What is being asked -
Every line from the one with "HSE06 on r2SCAN geometries gives an" to the one with "r2SCAN+rVV10 predicts that the reaction Sb", including those two, is to be copied exactly; all other lines of the entries below are left out.

Stored items:

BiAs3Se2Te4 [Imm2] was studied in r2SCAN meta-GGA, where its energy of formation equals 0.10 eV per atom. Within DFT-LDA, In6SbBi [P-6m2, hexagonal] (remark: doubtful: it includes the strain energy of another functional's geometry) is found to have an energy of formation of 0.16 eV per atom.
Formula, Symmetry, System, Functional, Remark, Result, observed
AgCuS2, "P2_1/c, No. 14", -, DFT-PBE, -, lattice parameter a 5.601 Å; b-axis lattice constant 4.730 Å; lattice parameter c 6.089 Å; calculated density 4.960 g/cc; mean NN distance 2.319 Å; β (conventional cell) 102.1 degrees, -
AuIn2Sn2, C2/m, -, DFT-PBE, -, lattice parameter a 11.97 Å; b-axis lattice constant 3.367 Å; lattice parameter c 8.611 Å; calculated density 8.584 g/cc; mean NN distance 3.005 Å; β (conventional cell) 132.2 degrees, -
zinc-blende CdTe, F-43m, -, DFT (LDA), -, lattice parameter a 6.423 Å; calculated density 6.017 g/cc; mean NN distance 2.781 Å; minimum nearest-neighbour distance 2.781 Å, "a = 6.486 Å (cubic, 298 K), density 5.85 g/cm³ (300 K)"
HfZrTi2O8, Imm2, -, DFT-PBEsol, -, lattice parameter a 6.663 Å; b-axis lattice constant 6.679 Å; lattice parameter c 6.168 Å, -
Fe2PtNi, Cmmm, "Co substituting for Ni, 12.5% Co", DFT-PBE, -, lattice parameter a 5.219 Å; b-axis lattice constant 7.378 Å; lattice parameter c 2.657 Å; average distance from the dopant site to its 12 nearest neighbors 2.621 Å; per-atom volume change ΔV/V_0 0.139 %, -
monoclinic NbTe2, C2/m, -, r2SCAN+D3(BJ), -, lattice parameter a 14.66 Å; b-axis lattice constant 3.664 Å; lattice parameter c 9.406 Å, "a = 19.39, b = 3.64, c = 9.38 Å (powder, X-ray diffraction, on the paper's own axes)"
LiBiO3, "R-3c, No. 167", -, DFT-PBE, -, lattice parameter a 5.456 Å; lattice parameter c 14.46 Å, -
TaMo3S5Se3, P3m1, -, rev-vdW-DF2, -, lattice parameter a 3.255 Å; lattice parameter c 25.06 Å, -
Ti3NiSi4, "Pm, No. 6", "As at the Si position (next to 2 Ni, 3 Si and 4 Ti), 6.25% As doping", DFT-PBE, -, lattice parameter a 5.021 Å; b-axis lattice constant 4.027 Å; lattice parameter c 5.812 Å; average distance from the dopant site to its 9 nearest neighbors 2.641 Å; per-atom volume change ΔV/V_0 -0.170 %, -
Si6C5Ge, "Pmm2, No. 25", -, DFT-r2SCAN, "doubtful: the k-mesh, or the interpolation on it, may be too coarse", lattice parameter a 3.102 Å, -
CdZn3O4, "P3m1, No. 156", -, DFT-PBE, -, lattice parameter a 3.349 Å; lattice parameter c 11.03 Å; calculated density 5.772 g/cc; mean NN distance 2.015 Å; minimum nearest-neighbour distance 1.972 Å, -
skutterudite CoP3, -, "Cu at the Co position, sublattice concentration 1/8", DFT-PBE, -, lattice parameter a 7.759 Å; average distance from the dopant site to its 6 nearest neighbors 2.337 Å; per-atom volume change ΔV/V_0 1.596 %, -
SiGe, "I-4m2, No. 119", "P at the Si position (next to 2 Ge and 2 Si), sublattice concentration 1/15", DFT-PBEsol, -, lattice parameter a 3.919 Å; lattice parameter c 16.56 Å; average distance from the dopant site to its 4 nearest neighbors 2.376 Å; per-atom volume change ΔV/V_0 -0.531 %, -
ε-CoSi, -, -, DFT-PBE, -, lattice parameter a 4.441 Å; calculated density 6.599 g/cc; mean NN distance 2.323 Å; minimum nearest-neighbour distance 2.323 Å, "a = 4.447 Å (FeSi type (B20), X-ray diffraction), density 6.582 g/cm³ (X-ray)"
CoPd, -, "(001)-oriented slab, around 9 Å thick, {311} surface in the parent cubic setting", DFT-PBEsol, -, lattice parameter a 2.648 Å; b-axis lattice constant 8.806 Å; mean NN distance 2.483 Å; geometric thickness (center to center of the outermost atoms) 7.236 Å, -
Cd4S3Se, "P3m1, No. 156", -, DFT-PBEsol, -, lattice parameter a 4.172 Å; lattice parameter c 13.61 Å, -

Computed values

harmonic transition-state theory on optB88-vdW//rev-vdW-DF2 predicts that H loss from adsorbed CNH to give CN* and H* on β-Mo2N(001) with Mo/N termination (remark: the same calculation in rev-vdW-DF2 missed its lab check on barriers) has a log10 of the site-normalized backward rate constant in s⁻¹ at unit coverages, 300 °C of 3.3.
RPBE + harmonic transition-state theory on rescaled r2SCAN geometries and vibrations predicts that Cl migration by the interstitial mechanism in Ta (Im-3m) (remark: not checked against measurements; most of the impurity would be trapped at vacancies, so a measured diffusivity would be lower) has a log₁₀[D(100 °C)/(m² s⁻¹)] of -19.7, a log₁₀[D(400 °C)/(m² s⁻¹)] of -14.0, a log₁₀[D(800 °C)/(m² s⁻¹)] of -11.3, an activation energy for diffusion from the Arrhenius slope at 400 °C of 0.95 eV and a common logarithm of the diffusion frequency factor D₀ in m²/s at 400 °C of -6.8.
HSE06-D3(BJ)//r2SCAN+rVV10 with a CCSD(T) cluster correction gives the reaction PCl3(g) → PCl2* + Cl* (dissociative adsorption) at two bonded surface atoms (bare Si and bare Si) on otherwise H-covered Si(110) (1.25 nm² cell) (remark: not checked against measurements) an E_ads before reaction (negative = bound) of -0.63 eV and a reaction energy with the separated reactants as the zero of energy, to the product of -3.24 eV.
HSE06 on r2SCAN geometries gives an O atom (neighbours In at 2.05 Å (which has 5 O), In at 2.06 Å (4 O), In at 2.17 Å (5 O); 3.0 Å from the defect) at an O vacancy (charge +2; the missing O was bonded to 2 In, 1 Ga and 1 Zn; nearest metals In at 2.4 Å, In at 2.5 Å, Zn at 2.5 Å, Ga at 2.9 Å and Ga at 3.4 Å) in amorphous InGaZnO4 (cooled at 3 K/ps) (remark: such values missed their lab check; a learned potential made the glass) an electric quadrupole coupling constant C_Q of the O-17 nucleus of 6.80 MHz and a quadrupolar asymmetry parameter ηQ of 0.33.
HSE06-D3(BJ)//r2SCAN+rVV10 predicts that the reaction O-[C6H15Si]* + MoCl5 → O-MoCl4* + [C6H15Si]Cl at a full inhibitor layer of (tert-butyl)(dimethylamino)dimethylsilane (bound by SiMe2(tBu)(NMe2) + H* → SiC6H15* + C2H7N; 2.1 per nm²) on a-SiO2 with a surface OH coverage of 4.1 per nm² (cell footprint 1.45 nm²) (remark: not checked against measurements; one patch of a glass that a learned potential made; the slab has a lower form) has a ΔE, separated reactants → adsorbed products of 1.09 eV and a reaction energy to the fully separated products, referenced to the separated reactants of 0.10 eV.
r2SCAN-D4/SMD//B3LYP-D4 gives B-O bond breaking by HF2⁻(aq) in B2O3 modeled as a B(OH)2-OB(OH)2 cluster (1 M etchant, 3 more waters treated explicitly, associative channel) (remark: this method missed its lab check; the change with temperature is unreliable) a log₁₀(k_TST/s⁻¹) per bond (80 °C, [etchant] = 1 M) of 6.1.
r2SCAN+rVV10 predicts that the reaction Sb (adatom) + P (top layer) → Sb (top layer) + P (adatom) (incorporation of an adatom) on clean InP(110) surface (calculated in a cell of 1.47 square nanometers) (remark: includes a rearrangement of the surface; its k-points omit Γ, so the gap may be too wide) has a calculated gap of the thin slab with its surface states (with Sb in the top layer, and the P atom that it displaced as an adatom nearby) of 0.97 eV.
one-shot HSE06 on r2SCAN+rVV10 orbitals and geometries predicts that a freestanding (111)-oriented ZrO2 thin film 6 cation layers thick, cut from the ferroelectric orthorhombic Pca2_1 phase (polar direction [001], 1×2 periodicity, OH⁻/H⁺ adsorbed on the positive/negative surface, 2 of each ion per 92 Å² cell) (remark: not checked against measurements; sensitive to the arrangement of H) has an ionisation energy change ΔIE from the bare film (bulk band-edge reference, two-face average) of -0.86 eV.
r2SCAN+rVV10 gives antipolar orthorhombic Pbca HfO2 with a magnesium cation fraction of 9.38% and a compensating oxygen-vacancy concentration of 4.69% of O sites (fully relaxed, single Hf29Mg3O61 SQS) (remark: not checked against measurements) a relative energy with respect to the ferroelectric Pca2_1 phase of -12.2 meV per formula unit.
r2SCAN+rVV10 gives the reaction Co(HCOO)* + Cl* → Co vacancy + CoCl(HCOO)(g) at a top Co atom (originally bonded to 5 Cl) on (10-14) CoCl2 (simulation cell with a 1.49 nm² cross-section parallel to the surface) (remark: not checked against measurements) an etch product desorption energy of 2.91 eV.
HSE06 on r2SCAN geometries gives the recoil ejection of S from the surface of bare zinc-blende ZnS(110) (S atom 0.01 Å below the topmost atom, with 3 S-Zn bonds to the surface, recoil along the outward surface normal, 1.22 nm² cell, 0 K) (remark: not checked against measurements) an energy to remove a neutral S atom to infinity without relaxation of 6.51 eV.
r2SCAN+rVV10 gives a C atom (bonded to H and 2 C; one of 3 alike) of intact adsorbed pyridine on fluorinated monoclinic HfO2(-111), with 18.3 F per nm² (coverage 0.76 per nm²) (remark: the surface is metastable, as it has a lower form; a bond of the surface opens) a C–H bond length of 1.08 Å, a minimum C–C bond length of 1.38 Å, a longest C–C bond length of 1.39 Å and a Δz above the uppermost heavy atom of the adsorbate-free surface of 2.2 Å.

Written reply -
HSE06 on r2SCAN geometries gives an O atom (neighbours In at 2.05 Å (which has 5 O), In at 2.06 Å (4 O), In at 2.17 Å (5 O); 3.0 Å from the defect) at an O vacancy (charge +2; the missing O was bonded to 2 In, 1 Ga and 1 Zn; nearest metals In at 2.4 Å, In at 2.5 Å, Zn at 2.5 Å, Ga at 2.9 Å and Ga at 3.4 Å) in amorphous InGaZnO4 (cooled at 3 K/ps) (remark: such values missed their lab check; a learned potential made the glass) an electric quadrupole coupling constant C_Q of the O-17 nucleus of 6.80 MHz and a quadrupolar asymmetry parameter ηQ of 0.33.
HSE06-D3(BJ)//r2SCAN+rVV10 predicts that the reaction O-[C6H15Si]* + MoCl5 → O-MoCl4* + [C6H15Si]Cl at a full inhibitor layer of (tert-butyl)(dimethylamino)dimethylsilane (bound by SiMe2(tBu)(NMe2) + H* → SiC6H15* + C2H7N; 2.1 per nm²) on a-SiO2 with a surface OH coverage of 4.1 per nm² (cell footprint 1.45 nm²) (remark: not checked against measurements; one patch of a glass that a learned potential made; the slab has a lower form) has a ΔE, separated reactants → adsorbed products of 1.09 eV and a reaction energy to the fully separated products, referenced to the separated reactants of 0.10 eV.
r2SCAN-D4/SMD//B3LYP-D4 gives B-O bond breaking by HF2⁻(aq) in B2O3 modeled as a B(OH)2-OB(OH)2 cluster (1 M etchant, 3 more waters treated explicitly, associative channel) (remark: this method missed its lab check; the change with temperature is unreliable) a log₁₀(k_TST/s⁻¹) per bond (80 °C, [etchant] = 1 M) of 6.1.
r2SCAN+rVV10 predicts that the reaction Sb (adatom) + P (top layer) → Sb (top layer) + P (adatom) (incorporation of an adatom) on clean InP(110) surface (calculated in a cell of 1.47 square nanometers) (remark: includes a rearrangement of the surface; its k-points omit Γ, so the gap may be too wide) has a calculated gap of the thin slab with its surface states (with Sb in the top layer, and the P atom that it displaced as an adatom nearby) of 0.97 eV.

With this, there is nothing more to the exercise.